** Set of tasks **
1 - List each distinct command that begins a line of code in the Statalist post, counting each command only once.
2 - According to the Statalist post, under what condition does the reshape-and-merge approach update values in the master dataset?

** Source extract **
- - - - - - -

Statalist The Stata Listserver


[Date Prev][Date Next][Thread Prev][Thread Next][Date index][Thread index]

st: Re: Updating master dataset with a transation dataset


From   "Michael Blasnik" <michael.blasnik@verizon.net>
To   <statalist@hsphsun2.harvard.edu>
Subject   st: Re: Updating master dataset with a transation dataset
Date   Tue, 14 Mar 2006 09:40:16 -0500

There are a couple of ways you could do this. My preference would probably be to use reshape and merge:

use transaction
reshape wide var4, i(var1 var2) j(var3) string
sort var1 var2
save transactionwide
use master
sort var1 var2
merge var1 var2 using transactionwide, update

This approach will update the values in the master dataset with the transaction dataset if they are currently missing. If you want to replace existing values, then you would need to systematically rename the variables in transaction wide (e.g., you could -replace var3=var3+"X"- before the reshape), then perform the merge, giving you two version of each variable, and then use a series of replace commands for each variable, probably best done using a -foreach- loop .

- - - - - - -

** Data to examine **
{"formula": "an isolated pair of neutral Sc and Cu atoms", "case": "lowest electronic state found", "xc": "scalar-relativistic r2SCAN", "energy separation of the two lowest-lying electronic configurations found at an internuclear distance of 1.6 Å [eV]": 0.02, "energy separation of the two lowest-lying electronic configurations found at an internuclear distance of 1.8 Å [eV]": 0.11, "energy separation of the two lowest-lying electronic configurations found at an internuclear distance of 2 Å [eV]": 0.01, "energy separation of the two lowest-lying electronic configurations found at an internuclear distance of 2.2 Å [eV]": 0.11}
{"formula": "two-atom system of uncharged Y and Bi in free space", "case": "lowest-lying electronic state obtained", "xc": "scalar-relativistic r2SCAN", "energy separation of the two lowest-lying electronic configurations found at an internuclear distance of 2.4 Å [eV]": 0.62, "energy separation of the two lowest-lying electronic configurations found at an internuclear distance of 2.6 Å [eV]": 0.39}
{"formula": "two-atom system of uncharged Cd and Re in free space", "case": "lowest-lying electronic state obtained", "xc": "scalar-relativistic r2SCAN", "energy separation of the two lowest-lying electronic configurations found at an internuclear distance of 1.8 Å [eV]": 0.28, "energy separation of the two lowest-lying electronic configurations found at an internuclear distance of 2 Å [eV]": 0.20, "energy separation of the two lowest-lying electronic configurations found at an internuclear distance of 2.2 Å [eV]": 0.24, "energy separation of the two lowest-lying electronic configurations found at an internuclear distance of 2.4 Å [eV]": 0.07, "energy separation of the two lowest-lying electronic configurations found at an internuclear distance of 2.6 Å [eV]": 0.11, "energy separation of the two lowest-lying electronic configurations found at an internuclear distance of 2.8 Å [eV]": 0.32}
{"formula": "two-atom system of uncharged He and Y in free space", "case": "lowest-lying electronic state obtained", "xc": "scalar-relativistic r2SCAN", "energy separation of the two lowest-lying electronic configurations found at an internuclear distance of 0.7 Å [eV]": 0.37, "energy separation of the two lowest-lying electronic configurations found at an internuclear distance of 0.8 Å [eV]": 0.16, "energy separation of the two lowest-lying electronic configurations found at an internuclear distance of 0.9 Å [eV]": 0.03, "energy separation of the two lowest-lying electronic configurations found at an internuclear distance of 1 Å [eV]": 0.04, "energy separation of the two lowest-lying electronic configurations found at an internuclear distance of 1.1 Å [eV]": 0.10, "energy separation of the two lowest-lying electronic configurations found at an internuclear distance of 1.2 Å [eV]": 0.15}
{"formula": "two-atom system of uncharged Se and Ru in free space", "case": "lowest-lying electronic state obtained", "xc": "scalar-relativistic r2SCAN", "energy separation of the two lowest-lying electronic configurations found at an internuclear distance of 1 Å [eV]": 0.73, "energy separation of the two lowest-lying electronic configurations found at an internuclear distance of 1.1 Å [eV]": 0.03, "energy separation of the two lowest-lying electronic configurations found at an internuclear distance of 1.2 Å [eV]": 0.08, "energy separation of the two lowest-lying electronic configurations found at an internuclear distance of 1.3 Å [eV]": 0.34, "energy separation of the two lowest-lying electronic configurations found at an internuclear distance of 1.4 Å [eV]": 0.49, "energy separation of the two lowest-lying electronic configurations found at an internuclear distance of 1.5 Å [eV]": 0.42}
{"formula": "two-atom system of uncharged Sc and Ga in free space", "case": "lowest-lying electronic state obtained", "xc": "scalar-relativistic r2SCAN", "energy separation of the two lowest-lying electronic configurations found at an internuclear distance of 1.4 Å [eV]": 0.63, "energy separation of the two lowest-lying electronic configurations found at an internuclear distance of 1.5 Å [eV]": 0.48, "energy separation of the two lowest-lying electronic configurations found at an internuclear distance of 1.6 Å [eV]": 0.27, "energy separation of the two lowest-lying electronic configurations found at an internuclear distance of 1.8 Å [eV]": 0.22, "energy separation of the two lowest-lying electronic configurations found at an internuclear distance of 2 Å [eV]": 0.01, "energy separation of the two lowest-lying electronic configurations found at an internuclear distance of 2.2 Å [eV]": 0.08}
{"formula": "two-atom system of uncharged Mg and Sc in free space", "case": "lowest-lying electronic state obtained", "xc": "scalar-relativistic r2SCAN", "energy separation of the two lowest-lying electronic configurations found at an internuclear distance of 1.2 Å [eV]": 0.81, "energy separation of the two lowest-lying electronic configurations found at an internuclear distance of 1.3 Å [eV]": 0.55, "energy separation of the two lowest-lying electronic configurations found at an internuclear distance of 1.4 Å [eV]": 0.29, "energy separation of the two lowest-lying electronic configurations found at an internuclear distance of 1.6 Å [eV]": 0.04, "energy separation of the two lowest-lying electronic configurations found at an internuclear distance of 1.8 Å [eV]": 0.25, "energy separation of the two lowest-lying electronic configurations found at an internuclear distance of 2 Å [eV]": 0.53}
{"formula": "two-atom system of uncharged Be and In in free space", "case": "lowest-lying electronic state obtained", "xc": "scalar-relativistic r2SCAN", "energy separation of the two lowest-lying electronic configurations found at an internuclear distance of 0.25 Å [eV]": 0.27, "energy separation of the two lowest-lying electronic configurations found at an internuclear distance of 0.3 Å [eV]": 0.70, "energy separation of the two lowest-lying electronic configurations found at an internuclear distance of 0.6 Å [eV]": 0.59, "energy separation of the two lowest-lying electronic configurations found at an internuclear distance of 1.6 Å [eV]": 0.81, "energy separation of the two lowest-lying electronic configurations found at an internuclear distance of 1.8 Å [eV]": 0.29, "energy separation of the two lowest-lying electronic configurations found at an internuclear distance of 2 Å [eV]": 0.19}
{"formula": "two-atom system of uncharged K and Ge in free space", "case": "lowest-lying electronic state obtained", "xc": "scalar-relativistic r2SCAN", "energy separation of the two lowest-lying electronic configurations found at an internuclear distance of 0.25 Å [eV]": 0.95, "energy separation of the two lowest-lying electronic configurations found at an internuclear distance of 0.3 Å [eV]": 0.05, "energy separation of the two lowest-lying electronic configurations found at an internuclear distance of 0.4 Å [eV]": 0.36, "energy separation of the two lowest-lying electronic configurations found at an internuclear distance of 0.45 Å [eV]": 0.49, "energy separation of the two lowest-lying electronic configurations found at an internuclear distance of 0.5 Å [eV]": 0.30, "energy separation of the two lowest-lying electronic configurations found at an internuclear distance of 0.8 Å [eV]": 0.55}
{"formula": "two-atom system of uncharged Si and Pt in free space", "case": "lowest-lying electronic state obtained", "xc": "scalar-relativistic r2SCAN", "energy separation of the two lowest-lying electronic configurations found at an internuclear distance of 1 Å [eV]": 0.43, "energy separation of the two lowest-lying electronic configurations found at an internuclear distance of 1.1 Å [eV]": 0.78, "energy separation of the two lowest-lying electronic configurations found at an internuclear distance of 1.2 Å [eV]": 0.20, "energy separation of the two lowest-lying electronic configurations found at an internuclear distance of 1.3 Å [eV]": 0.81}
{"formula": "two-atom system of uncharged C and As in free space", "case": "lowest-lying electronic state obtained", "xc": "scalar-relativistic r2SCAN", "energy separation of the two lowest-lying electronic configurations found at an internuclear distance of 0.125 Å [eV]": 1, "energy separation of the two lowest-lying electronic configurations found at an internuclear distance of 0.15 Å [eV]": 0.72, "energy separation of the two lowest-lying electronic configurations found at an internuclear distance of 0.2 Å [eV]": 0.31, "energy separation of the two lowest-lying electronic configurations found at an internuclear distance of 0.25 Å [eV]": 0.09, "energy separation of the two lowest-lying electronic configurations found at an internuclear distance of 0.35 Å [eV]": 0.34, "energy separation of the two lowest-lying electronic configurations found at an internuclear distance of 0.4 Å [eV]": 0.75}
{"formula": "two-atom system of uncharged Al and Sn in free space", "case": "lowest-lying electronic state obtained", "xc": "scalar-relativistic r2SCAN", "energy separation of the two lowest-lying electronic configurations found at an internuclear distance of 0.3 Å [eV]": 0.60, "energy separation of the two lowest-lying electronic configurations found at an internuclear distance of 0.45 Å [eV]": 0.37, "energy separation of the two lowest-lying electronic configurations found at an internuclear distance of 0.5 Å [eV]": 0.33, "energy separation of the two lowest-lying electronic configurations found at an internuclear distance of 0.6 Å [eV]": 0.72, "energy separation of the two lowest-lying electronic configurations found at an internuclear distance of 0.9 Å [eV]": 0.52, "energy separation of the two lowest-lying electronic configurations found at an internuclear distance of 1 Å [eV]": 0.03}
{"formula": "two-atom system of uncharged Ba and W in free space", "case": "lowest-lying electronic state obtained", "xc": "scalar-relativistic r2SCAN", "energy separation of the two lowest-lying electronic configurations found at an internuclear distance of 0.4 Å [eV]": 0.26, "energy separation of the two lowest-lying electronic configurations found at an internuclear distance of 0.6 Å [eV]": 0.93, "energy separation of the two lowest-lying electronic configurations found at an internuclear distance of 0.7 Å [eV]": 0.04, "energy separation of the two lowest-lying electronic configurations found at an internuclear distance of 1.2 Å [eV]": 0.34, "energy separation of the two lowest-lying electronic configurations found at an internuclear distance of 1.3 Å [eV]": 0.69, "energy separation of the two lowest-lying electronic configurations found at an internuclear distance of 1.4 Å [eV]": 0.02}
{"formula": "an isolated pair of neutral He and Zr atoms", "case": "lowest electronic state found", "xc": "scalar-relativistic r2SCAN", "energy separation of the two lowest-lying electronic configurations found at an internuclear distance of 0.35 Å [eV]": 0.90, "energy separation of the two lowest-lying electronic configurations found at an internuclear distance of 0.4 Å [eV]": 0.86, "energy separation of the two lowest-lying electronic configurations found at an internuclear distance of 0.45 Å [eV]": 0.82, "energy separation of the two lowest-lying electronic configurations found at an internuclear distance of 0.5 Å [eV]": 0.53, "energy separation of the two lowest-lying electronic configurations found at an internuclear distance of 0.6 Å [eV]": 0.09, "energy separation of the two lowest-lying electronic configurations found at an internuclear distance of 0.7 Å [eV]": 0.18}
{"formula": "an isolated pair of neutral B and Ga atoms", "case": "lowest electronic state found", "xc": "scalar-relativistic r2SCAN", "energy separation of the two lowest-lying electronic configurations found at an internuclear distance of 1.8 Å [eV]": 0.82}
{"formula": "two-atom system of uncharged La and Tl in free space", "case": "lowest-lying electronic state obtained", "xc": "scalar-relativistic r2SCAN", "energy separation of the two lowest-lying electronic configurations found at an internuclear distance of 0.7 Å [eV]": 0.42, "energy separation of the two lowest-lying electronic configurations found at an internuclear distance of 0.8 Å [eV]": 0.34, "energy separation of the two lowest-lying electronic configurations found at an internuclear distance of 0.9 Å [eV]": 0.12, "energy separation of the two lowest-lying electronic configurations found at an internuclear distance of 1 Å [eV]": 0.02, "energy separation of the two lowest-lying electronic configurations found at an internuclear distance of 1.1 Å [eV]": 0.70, "energy separation of the two lowest-lying electronic configurations found at an internuclear distance of 1.2 Å [eV]": 1}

- - - - - - -

** Answers per task **
1 - use, reshape, sort, save, merge

2 - It updates them only if they are currently missing.